The dip in vacancy rates coincided with a record infusion of new units as the region added a total of 3,805 new rentals. Those rentals were concentrated in four municipalities, with Vancouver, Coquitlam, and the City and District of North Vancouver combining for 87 percent of that growth.
Coquitlam was responsible for 843 of those new units.
Discussing the housing crisis in 2022, Coquitlam Mayor Richard Stewart listed both the accomplishments of city and the limitations of city government.
“We’re generating more rental housing and more affordable rental housing and more below-market rental housing than any other community, per capita,” he said.
However, the city faces numerous pressures, Stewart said, referring to the fact that B.C.’s net migration reached a record of 100,797 in 2021.
“The province built enough housing for two-thirds of them. That didn’t help, obviously,” Stewart said.
The average rent charged for a new two-bedroom apartment was $2,823 – $42 lower than the average rent on a vacant two-bedroom apartment.
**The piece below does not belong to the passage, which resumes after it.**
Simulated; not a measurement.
{"formula": "Rh2Zn", "space_group": "C2/m", "property": "optical response and colour of a metal", "method": {"name": "r²SCAN", "program": "dft", "known_error": "In our tests on 21 metals, its reflectance near 633 nm missed the measured one by 4 percentage points in the median, but by 19 to 28 in copper, TiN and AuAl₂, and in an earlier test by 38 in VN."}, "notes": ["The spectrum is that of independent particles, without local fields or spin–orbit coupling. The free electrons' damping isn't calculated, but taken as 0.1 eV. The transitions between bands are smeared by 0.1 eV, and their lifetimes, which would smooth peaks and dips, are left out.", "A reflectance is a flat surface's at normal incidence, and the colour is that of its mirror reflection in daylight. They and ε are means over polarisations. The film is free-standing and has that mean ε, and the sunlight is AM1.5G. The sphere is far smaller than the wavelength, and a value for a range is a mean over photon energy.", "The lowest plasmon is taken as the first energy at which ε₁ rises through zero with an ε₂ under 2, or under 5 if that zero is sharp. The strongest peak of energy loss can lie far higher. Over 8 eV ε₁ often grazes zero, so the plasmon can be many eV wide, and another zero could have counted. Its energy hasn't been tested against measurement."], "values": {"unscreened_plasma_energy_of_free_electrons_eV": 4.22, "least_unscreened_plasma_energy_over_polarisations_eV": 2.77, "polarisation_of_plasmon_and_onset": "in the direction in which the crystal conducts best", "lowest_plasmon_eV": 22.5, "interband_onset_eV": null, "reflectance_percent": {"450 nm": 66, "550 nm": 68, "633 nm": 68, "650 nm": 69}, "permittivity_at_633_nm": {"ε1": -11, "ε2": 33}, "interband_ε2": {"0.5 eV": 110, "0.75 eV": 65, "1 eV": 56, "1.25 eV": 50, "1.5 eV": 45, "2 eV": 32, "3 eV": 15, "5 eV": 6.4}, "plasmonic_quality_−ε1/ε2_at_633_nm": 0.35, "colour_CIELAB": {"L*": 86, "a*": 0, "b*": 2, "C*": 2}, "sunlight_absorbed_by_an_opaque_piece_percent": 31, "daylight_through_a_10_nm_film_percent": 14, "width_of_hyperbolic_range_eV": 0.0, "absorption_of_a_small_sphere_in_water_um2_per_um3": {"400 to 700 nm": 11, "700 to 1350 nm": 2.9}, "mean_interband_ε2_from_800_to_2500_nm": 60}, "structure": {"cell": {"a": 9.724, "b": 2.728, "c": 6.399, "beta": 105.76}, "sites": [["Rh", "4i", 0.1392, 0, 0.0195], ["Rh", "4i", 0.1938, 0, 0.635], ["Zn", "4i", 0.4712, 0, 0.6961]], "relaxed_in": "r²SCAN", "starting_structure": "a calculated one from the Alexandria database"}, "ground_state": {"method": "r²SCAN", "program": "dft", "energy_above_hull_meV_per_atom": 75, "magnetic_order": "none"}, "notes_on_the_results": {"notes": ["The free electrons' plasma energy is 4.22 eV (5.4 along b, 4.1 at 32° from c and 2.8 at 16° from a). The plasmon is given for light polarised in the direction in which the crystal conducts best. That polarisation's ε₁ first rises through zero at 11.90 eV, but with an ε₂ of 2.1 that is too damped to count as a plasmon. With such a loss a zero counts only if its width is under a fifth of its energy, and this one's width is 6.34 eV. The lowest zero that is sharp, or has little loss, is the plasmon at 22.50 eV.", "For light polarised in the direction in which the crystal conducts best, the ε₂ of the transitions between bands is already over 1 at 0.3 eV, the lowest energy that is looked at, so no onset is given. A clear window, in which it stays under 1 just above the plasmon, is looked for only where the plasmon lies under 5 eV.", "The absorption of a small sphere of it in water has no strong, clear peak between 0.5 and 5 eV, but rises to 82 μm² per μm³ by 5 eV. The sphere's plasmon needs ε₁ near −3.5 and a small ε₂.", "From 0.3 eV, the lowest energy that is looked at, to 1.73 eV, ε₁ is negative for one polarisation and positive for another. But to count as hyperbolic it has to be larger in size than ε₂ in both, and no such range is 0.05 eV wide. Within that stretch it comes nearest at 0.96 eV, where ε is −24 + 66i along b and 17 + 55i at 27° from a."]}, "run_times": {"this_property": ["r²SCAN single point with independent-particle optics (6 atoms, 768 k-points, 384-point k-mesh for the optics, 95 bands, k·p interpolation between the k-points): 1.8 min on 4 vCPUs (Intel Xeon)."]}}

“Rental demand is such that owners of existing units can, in some cases, seek rents that are equal to those for new units,” the report stated.
‘Too low to report’
Across the country, the rental units that were affordable for low-income earners was either in single digits or “too low to report,” according to CMHC.
“This is especially true in Ontario and British Columbia,” the report added.
Fewer than one-third of market purpose-built rental units are affordable for households that take home less than $55,000 a year. Approximately one in 200 units are affordable for renters with the lowest 20 percent of incomes.
The average rent on a two-bedroom condo was $2,504 last year. In the condo market, the vacancy rate was 2.2 percent.